In an operational update, Hapag said it would re-evaluate “at the end of June” after low waters and 16 hours of industrial action compounded already “dire” terminal congestion.

However, a Port of Antwerp spokesperson rejected suggestions that more operators may have decided to suspend inland water activities in a push to reduce congestion that has plagued North Europe’s deep-sea terminals.

“It is not correct that all barge services in Antwerp are cancelled until the end of June,” the spokesperson told The Loadstar.

“It seems that this one carrier has decided to stop this particular extra barge service.

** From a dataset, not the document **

Q: What does r²SCAN+rVV10 give for a β-Si$_{3}$N$_{4}$(10-10) slab whose bare face has undergone 0.8 (2 N → 3 O) substitutions per nm² (A = 1.32 nm² per surface cell) (remark: a rebuilt layer, which a real surface needn't reach; from a provisional projection)?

But in the overall amount of shipping companies, transports, and barge services, this is a measure with very limited impact,

“And it definitely does not mean that all barge services into Antwerp are cancelled – on the contrary.”

A local source said they would be surprised if “all” services were cancelled but added they expected to see congestion worsen in coming months and barge users further affected as terminal operators contend with an “avalanche” of containers out of China.

This, sources contended, would wipe out “any hopes of a swift resolution” to the congestion and leave shippers scratching for solutions.

Speaking to The Loadstar last week, DP World vice president of inland logistics for Europe, Rob Harrison, said he was urging shippers to buy into the notion of “synchromodality”, with shippers entrusting mode of transport to the terminal operator.

Others, including barge consultant Gunther Ginckels of SeasC4U, have promoted this as the most likely fix for the “years of delays”.

Mr Harrison said that while the idea was not “unique” to DP World, he was prepared to see it built to scale but warned its success would be dependent on a willingness to be “agnostic” about the terminal and transport modes used.

A source argued synchromodality was not just one way out of the years of congestion and delay experienced along North Europe’s inland waterways, it was “the only way”.

They added: “You can play around with technology but that will not address the issue on the ground and that is that too many barges are flowing half full. Those with their eyes on the situation need to be able to react to the live situation, synchromodality offers that.”